Retailers feeling the heat (or lack of it!)
You might have seen City Chic (ASX: CCX) out with a capital raise and a trading update indicating sales were down some 30%, and today KMD Brands (ASX: KMD), owns Rip Curl and Kathmandu, out with a materially slower than expected start to the winter trading period.
These are retailers under pressure, with share prices to match.
Then there was today's flash Purchasing Managers' Index (PMI) for June, printing below consensus, and looking very soggy. These data attempt to measure trends in the economy. Up is good, down is bad, with 50 as the baseline to indicate expansion vs contraction relative to the prior month.

In our view, Australia is running a real risk, with the unfortunate combination of a hawkish central bank, high household indebtedness, elevated mortgage rates, and the economy slowing rapidly. All of this is weighing on the consumer, who is very stretched.
Looming in the background is the very large and real housing shortage, which will not be solved through tighter policy, and given building approvals are down materially, is only likely to get worse before it gets better. House prices are high, and yet no-one can afford one, and builders are going bust, as indicated by the recent highs in the ASIC insolvency data.
All of that sounds bad, and is reflected in the survey data, especially the business and consumer confidence surveys. Yet, it is also worth noting the survey data would not have made you any money at all, these past few years, if you based your asset allocation upon them, to any great degree. Look at the ASX 200, in contrast to the graphs above and below.

And that makes life very difficult. You've got "soft" data (surveys, like those shown above) that shouts "important, look at me", but haven't mapped at all well onto "hard" data (measures like consumption, GDP, employment) and least of all the stock market, particularly, the consumer discretionary stocks, which on average have done superbly.

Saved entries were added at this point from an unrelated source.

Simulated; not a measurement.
{"formula": "C14H14CoN2O8", "space_group": "P-1", "property": "surface energy and band edges", "of": {"face": "(0 0 1)", "terminations": ["half a plane of O, with H at 0.36 Å and Co at 0.51 Å beneath it as cut", "half a plane of O, with H at 0.43 Å beneath it as cut"]}, "method": {"name": "r²SCAN+rVV10 on a slab, with HSE06 for the band edges that are marked so", "program": "dft", "known_error": "Magnets with a gap are untested, and on ten faces of other crystals ionisation energies were on average 0.8 eV too low in r²SCAN and 0.4 eV off in HSE06, and up to 1.7 and 1.1 too low."}, "notes": ["The slab was started in the crystal's magnetic order, and no other was tried at the face.", "Layers, chains or molecules can stay where the learned potential left them, with forces under the limit, so the outer atoms' moves are unsure.", "The moments are sizes, for each element's outermost atoms, however deep those lie. Each is within a sphere whose radius is about 0.4 of its atom's shortest bond, so a change in that bond at the face changes the value by that alone.", "The cut leaves half of one plane on each side, and a face that ends in a whole plane can have very different values.", "The cut breaks 5.7 Co–O (2.06 to 2.07 Å) and 2.8 H–O (1.00 Å) bonds per nm², besides 2.8 H···O (1.72 Å) hydrogen bonds, for the two new faces together.", "The slab's two sides differ, so its energy and stress are their means, and any pair of numbers is in the order of the terminations.", "The slab's atoms weren't shaken in DFT, so any distortion that orders the orbitals at the face may have been missed. In our tests with a U on six faces whose ions have a choice of orbitals, shaking lowered two surface energies, by 12 and 23%.", "The slab is bare and stoichiometric. A learned potential (PET-OMat) chose its cut and starting positions, from which r²SCAN+rVV10 relaxed it, with its middle held. A reconstruction may have been missed.", "The remaining notes are on the crystal's structure and ground state.", "Without a U, the gap in r²SCAN+rVV10 of a compound with moments on an open d shell can be several times too narrow.", "r²SCAN+rVV10 can choose the wrong magnetic order, or give one to a crystal that really has none."], "caution": "Some of these results are doubtful; see the notes after them.", "values": {"mean_surface_energy_J_per_m2": 0.59, "ionisation_energy_eV": [4.56, 6.22], "electron_affinity_eV": [3.63, 5.29], "ionisation_energy_hse06_eV": [6.07, 7.66], "electron_affinity_hse06_eV": [3.54, 5.12], "mean_tensile_surface_stress_averaged_over_directions_N_per_m": 0.0, "outer_atoms_move_out_from_slab_middle_A": [{"O": 0.27}, {"O": {"least": -0.21, "greatest": 0.24}}], "moment_within_spheres_of_topmost_atoms_μB": [{"Co": 2.37}, {"Co": 2.56}], "their_moment_within_spheres_in_the_crystal_μB": [{"Co": 2.56}, {"Co": 2.56}]}, "structure": {"cell": {"a": 5.237, "b": 6.962, "c": 9.707, "alpha": 88.4, "beta": 83.15, "gamma": 75.44}, "sites": [["N", "2i", 0.1347, 0.3206, 0.8308], ["H", "2i", 0.2468, 0.5357, 0.0933], ["H", "2i", 0.2788, 0.0094, 0.4349], ["H", "2i", 0.3565, 0.3908, 0.3224], ["H", "2i", 0.3803, 0.8152, 0.8454], ["H", "2i", 0.446, 0.3125, 0.5113], ["H", "2i", 0.5177, 0.1861, 0.7498], ["H", "2i", 0.4761, 0.197, 0.0152], ["Co", "1a", 0, 0, 0], ["C", "2i", 0.0316, 0.4681, 0.5699], ["C", "2i", 0.0552, 0.9374, 0.691], ["C", "2i", 0.0677, 0.0183, 0.4405], ["C", "2i", 0.1058, 0.5592, 0.1856], ["C", "2i", 0.1599, 0.4845, 0.3143], ["C", "2i", 0.2843, 0.3548, 0.5942], ["C", "2i", 0.3318, 0.2823, 0.7244], ["O", "2i", 0.1033, 0.0117, 0.1988], ["O", "2i", 0.1749, 0.2317, 0.9515], ["O", "2i", 0.3009, 0.8609, 0.6857], ["O", "2i", 0.3609, 0.7941, 0.9475]], "relaxed_in": "r²SCAN+rVV10", "starting_structure": "a measured one from the Crystallography Open Database", "slab": {"atoms": 234, "thickness_A": 28.9, "surface_cell": {"a": 6.96, "b": 10.47, "gamma": 75.4}}}, "ground_state": {"method": "r²SCAN+rVV10", "program": "dft", "energy_above_hull_meV_per_atom": 268, "magnetic_order": "antiferromagnetic"}, "notes_on_the_results": {"notes": ["Relaxing forms new H–O bonds of 0.98 Å in place of severed ones.", "It moves H atoms by up to 2.7 Å, so the values are of a face that has rearranged, and may no longer end as it was cut.", "The remaining notes are on the crystal's structure and ground state.", "Its volume ends 6% smaller than in the measured structure from which it began. The calculation leaves out thermal and zero-point expansion."]}, "run_times": {"this_property": ["The learned potential PET-OMat, first guess at the structure, which DFT may not use (78 atoms): 32 s on 4 vCPUs (AMD EPYC).", "The learned potential PET-OMat, screening and relaxations of candidate slabs, 8 runs: from 7 s (at most 96 atoms) to 18 min (at most 200 atoms, 5 faces) on 16 vCPUs (AMD EPYC), summing to 43 min.", "r²SCAN+rVV10 single point, 16 runs (spin-polarised): from 44 s (78 atoms, 63 k-points) to 17 min (234 atoms, 15 k-points, cell with vacuum) on 16 vCPUs (AMD EPYC), summing to 97 min.", "r²SCAN+rVV10 single point, 3 runs (234 atoms, spin-polarised, cell with vacuum): from 16 min to 22 min (both of those: 40 k-points) on 32 vCPUs, summing to 56 min.", "r²SCAN+rVV10 relaxation in a fixed cell, 2 runs (12 k-points, spin-polarised, cell with vacuum): 7.0 min (156 atoms, 13 steps) and 11 min (234 atoms, 8 steps) on 16 vCPUs (AMD EPYC).", "r²SCAN+rVV10 single point with band energies, 3 runs (spin-polarised): from 20 s (78 atoms, 12 k-points, bands at 1 k-point) to 12 min (234 atoms, 15 k-points, bands at 17 k-points, cell with vacuum) on 16 vCPUs (AMD EPYC), summing to 13 min.", "HSE06 single point with band energies (78 atoms, 12 k-points, bands at 2 k-points, spin-polarised): 2.4 min on 32 vCPUs (AMD EPYC).", "HSE06 single point (156 atoms, 6 k-points, spin-polarised, cell with vacuum): 16 min on 16 vCPUs (AMD EPYC).", "Together these used 81 vCPU-hours.", "These runs were for 5 cuts of its faces together."]}}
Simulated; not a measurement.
{"formula": "Sn3N4", "space_group": "Fd-3m", "property": "point defect", "of": {"defect": "C on N's site"}, "method": {"name": "HSE06 supercell at one k-point, with the atoms held where r²SCAN left them after a search in PBEsol, and corrected for its size", "program": "VASP 6.6.1, with our DFT code for the band gap and the permittivities, and pydefect 0.10.1 for the correction"}, "notes": ["Each charge's spin was chosen at a k-point that splits degenerate levels, and in PBEsol unless another came close there, so a higher one may be the true one. Only the nearest neighbours are listed, so longer bonds may be left out."], "caution": "Some of these results are doubtful; see the notes after them.", "values": {"host_band_gap_eV": 1.64, "stable_charges": [3, 1, 0, -1], "transition_levels": [{"charges": "+3/+1", "above_valence_band_eV": 0.53, "below_conduction_band_eV": 1.11}, {"charges": "+1/0", "above_valence_band_eV": 0.73, "below_conduction_band_eV": 0.91}, {"charges": "0/-1", "above_valence_band_eV": 1.06, "below_conduction_band_eV": 0.57}]}, "structure": {"origin_choice": 2, "cell": {"a": 9.037}, "sites": [["Sn", "8a", 0.125, 0.125, 0.125], ["Sn", "16d", 0.5, 0.5, 0.5], ["N", "32e", 0.259, 0.259, 0.259]], "relaxed_in": "r²SCAN", "starting_structure": "a calculated one from the Materials Project"}, "ground_state": {"method": "r²SCAN", "program": "our DFT code", "energy_above_hull_meV_per_atom": 89, "magnetic_order": "none"}, "notes_on_the_results": {"notes": ["Charges from +3 to −1 were calculated, in a supercell of 84 atoms whose images lie 11.1 Å apart. There, at one mean-value k-point, away from Γ, VASP relaxed 16 defect structures with PBEsol, and then, with r²SCAN, the best at each charge that the defect held. A relaxation stops, often at its first step in the second functional, once it is predicted to gain under 4 meV more in the first or 8 meV in the second, and that gain is counted. One that runs out of steps may have up to 50 meV left. The size correction (after Kumagai and Oba) uses a static permittivity of 15.4.", "VASP then ran HSE06 on five of the defect's structures and on the perfect cell, with the atoms held. Those are the states that were stable in r²SCAN or might become so, and the hybrid hasn't tested any other charge. The valence-band top is the perfect cell's highest level, moved by r²SCAN's step from its k-point to the true top, and the gap of 1.6 eV is HSE06's by our DFT code. These values leave out spin–orbit coupling, which hardly changes the ground state's gap.", "As the Fermi level rises through the gap, the defect's charge goes from +3 to +1, then 0, then −1. (+3/+1) lies 0.53 eV above the valence-band top and 1.11 eV below the conduction-band bottom. It takes more than one electron at once (negative U), and there the charge +2 lies 0.71 eV higher. (+1/0) lies 0.73 eV above the valence-band top and 0.91 eV below the conduction-band bottom. (0/−1) lies 1.06 eV above the valence-band top and 0.57 eV below the conduction-band bottom.", "Counting from the valence-band top, the study from r²SCAN's energies, in the same gap, has (+3/+1) at 0.38 eV; (+1/0) at 0.91 eV; (0/−1) at 1.26 eV.", "At a charge of −1, it has 4 Sn at 2.09 to 2.15 Å, where N had 4 Sn at 2.10 to 2.18 Å. At a charge of 0, with one unpaired electron and 42% of the atoms' spin on one C, it has 4 Sn at 2.12 to 2.24 Å, where N had 4 Sn at 2.10 to 2.18 Å. At a charge of +1, with two unpaired electrons and 46% of the atoms' spin on one C, it has 4 Sn at 2.15 to 2.29 Å, where N had 4 Sn at 2.10 to 2.18 Å. At a charge of +3, it has 1 N at 1.18 Å and 1 Sn at 2.12 Å, where N had 4 Sn at 2.10 to 2.18 Å (of which 3 Sn are now 2.79 to 3.03 Å away), and lies 0.8 Å off the site, and one N atom has moved 2.6 Å towards the defect's site.", "At a charge of +3, HSE06 leaves a force of 2.0 eV/Å, net of any in the perfect cell, on an atom, so that state might gain up to some tenths of an eV by relaxing.", "The remaining notes are on the crystal's structure and ground state.", "At its size, the gap in r²SCAN is typically 20 to 40% too narrow, by our tests, and can be under half the real one."], "on_the_method": {"known_error": "Only two deep acceptors' levels were checked, which were 0.06 and 0.13 eV deeper than measured."}}, "run_times": {"this_property": ["Our DFT code, HSE06 single point with band energies (14 atoms, 5×5×5 k-mesh, bands at 1 k-point): 50 s on 16 vCPUs (AMD EPYC).", "Our DFT code, r²SCAN single point with band energies (14 atoms, 5×5×5 k-mesh, bands at 4 k-points): 6 s on 4 vCPUs (AMD EPYC).", "Our DFT code, r²SCAN DFPT Γ-point phonons, permittivity and Born charges with their ground state (14 atoms, 5×5×5 k-mesh, 7×7×7 k-mesh for the density and further k-points of its own for the field's response): 85 s on 4 vCPUs (AMD EPYC 9R45).", "pydefect, finite-size charge corrections, 28 runs: 2 to 5 s each on 4 vCPUs, summing to 77 s.", "Its runs, timed or not, include those on the perfect crystal, and the semilocal search for the defect's structures."]}}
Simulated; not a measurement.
{"formula": "C12H19N3O2", "space_group": "P-1", "property": "refractive index and optical absorption", "method": {"name": "r²SCAN+rVV10 by independent particles, moved to HSE06's gap, without excitons, local fields, phonons or spin–orbit coupling", "program": "dft", "known_error": "In our tests on three crystals of molecules or rare-gas atoms the refractive index was 6 to 9% too high, partly because their relaxed cells are denser than the measured ones."}, "notes": ["Local fields, which are strong in a molecule or a molecular ion, would lower the index most along its bonds, and can halve the birefringence, though they hardly changed a carbonate's.", "The onsets rest on HSE06's gap, which is too narrow in such crystals, and leave out excitons, which lower a real edge and so take back much of that error, or reverse it. In our two tests, that gap lay 0.3 and 0.4 eV above the measured edge of absorption.", "Coordinates of k are in the reciprocal axes of the conventional cell.", "The remaining notes are on the crystal's structure and ground state.", "In a crystal of molecules, the gap in r²SCAN+rVV10 was typically 35 to 45% narrower than by G₀W₀ in our tests."], "structure": {"cell": {"a": 5.611, "b": 8.481, "c": 12.61, "alpha": 94.95, "beta": 95.28, "gamma": 101.51}, "sites": [["C", "2i", -0.0197, 0.3865, 0.1494], ["C", "2i", 0.0843, 0.729, 0.4253], ["C", "2i", 0.1905, 0.2824, 0.571], ["C", "2i", 0.1615, 0.8961, 0.1054], ["C", "2i", 0.1767, 0.8508, 0.3485], ["C", "2i", 0.2039, 0.5997, 0.2875], ["C", "2i", 0.2344, 0.4688, 0.206], ["C", "2i", 0.2215, 0.7765, 0.537], ["C", "2i", 0.3506, 0.8239, 0.1698], ["C", "2i", 0.3566, 0.3453, 0.258], ["C", "2i", 0.4169, 0.0463, 0.7939], ["C", "2i", 0.4239, 0.6896, 0.0987], ["H", "2i", -0.0003, 0.2937, 0.0873], ["H", "2i", -0.0082, 0.8069, 0.0809], ["H", "2i", 0.1097, 0.5258, 0.8879], ["H", "2i", 0.1342, 0.67, 0.7933], ["H", "2i", 0.1194, 0.9962, 0.1553], ["H", "2i", 0.2228, 0.1657, 0.5391], ["H", "2i", 0.1527, 0.6834, 0.5876], ["H", "2i", 0.2565, 0.374, 0.5188], ["H", "2i", 0.1851, 0.8918, 0.5694], ["H", "2i", 0.2376, 0.942, 0.0349], ["H", "2i", 0.2896, 0.3177, 0.6509], ["H", "2i", 0.2407, 0.283, 0.3126], ["H", "2i", 0.275, 0.0971, 0.7527], ["H", "2i", 0.348, -0.0057, 0.864], ["H", "2i", 0.3861, 0.2563, 0.1954], ["H", "2i", 0.4183, 0.7879, 0.5362], ["H", "2i", 0.4322, 0.4527, 0.0737], ["H", "2i", 0.4605, 0.952, 0.7397], ["H", "2i", 0.4675, 0.5962, 0.6976], ["O", "2i", 0.185, 0.9957, 0.3562], ["O", "2i", 0.4744, 0.2744, 0.9817], ["N", "2i", 0.1212, 0.5737, 0.3768], ["N", "2i", 0.2462, 0.76, 0.2642], ["N", "2i", 0.3866, 0.5386, 0.1264]], "relaxed_in": "r²SCAN+rVV10", "starting_structure": "a measured one from the Crystallography Open Database"}, "values": {"refractive_index_at_long_wavelengths": 1.63, "electronic_permittivity": 2.65, "refractive_index_at_589_nm": 1.64, "refractive_index_at_589_nm_by_polarisation": {"at 30° from a": 1.55, "at 38° from b": 1.67, "at 41° from c": 1.71}, "birefringence_at_long_wavelengths": 0.155, "birefringence_at_589_nm": 0.167, "abbe_number": 53, "onset_of_direct_absorption_at_1_per_μm_eV": 5.57, "onset_above_band_gap_eV": 0.29, "onset_of_direct_absorption_at_10_per_μm_eV": 5.79, "direct_absorption_at_589_nm_per_μm": 0, "efficiency_of_an_ideal_solar_cell_0.5_μm_thick_by_direct_absorption_percent": 0.0}, "ground_state": {"method": "r²SCAN+rVV10", "program": "dft", "energy_above_hull_meV_per_atom": 118, "magnetic_order": "none"}, "notes_on_the_results": {"notes": ["Every transition is moved up by 1.24 eV, which makes the least direct gap 5.36 eV, as in HSE06. The band gap in HSE06 is 5.29 eV, and without phonons nothing is absorbed between the two.", "The transition across r²SCAN+rVV10's least direct gap, at a point near k = (0.43, −0.13, 0.35), is weak: its Kane energy 2|p|²/m is 0.02 eV, as a mean over polarisations. The first transition at that point whose mean Kane energy is 1 eV or more lies 1.91 eV higher.", "Some polarisation reaches 1 per μm at 5.38 eV, and each has done so by 6.34 eV. But they don't all reach it at once until 7.10 eV.", "Up to 12 eV, the mean ε₂, smoothed by 0.1 eV, has peaks of 1.4 at 5.9 eV, 2.6 at 7.3 eV, 0.94 at 7.8 eV and 1.1 at 8.4 eV.", "The remaining notes are on the crystal's structure and ground state.", "Its volume ends 9% smaller than in the measured structure from which it began. The calculation leaves out thermal and zero-point expansion."]}, "run_times": {"this_property": ["HSE06 single point with band energies (72 atoms, 12 k-points, bands at 5 k-points): 33 s on 32 vCPUs (Intel Xeon).", "r²SCAN+rVV10 single point with independent-particle optics (72 atoms, 30 k-points, 249 bands, k·p interpolation between the k-points): 64 s on 16 vCPUs (Intel Xeon).", "r²SCAN+rVV10 single point with independent-particle optics (72 atoms, 30 k-points, 1 k-point for the optics, 102 empty bands): 42 s on 16 vCPUs (Intel Xeon).", "Together these used 46 vCPU-minutes."]}}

It's the sort of market that can make you capitulate your long-held views, only to see them arrive just as you change your allocation.
I think that is the number one risk to guard against, in the current market. Signs of froth abound, and it can be very easy to lose your way.
For us, diversification remains key. There are pockets of value abroad (European equities, UK equities, Emerging markets, Small companies, Value stocks) and even within the US, which at first blush looks expensive, by appealing less to cap-weighted indices and more towards equal-weight ones.
Going offshore can also allow you to diversify your currency exposures, depending on the mix of hedged to unhedged that you choose.
Within domestic equities, we continue to favour the defensives over the domestic cyclicals.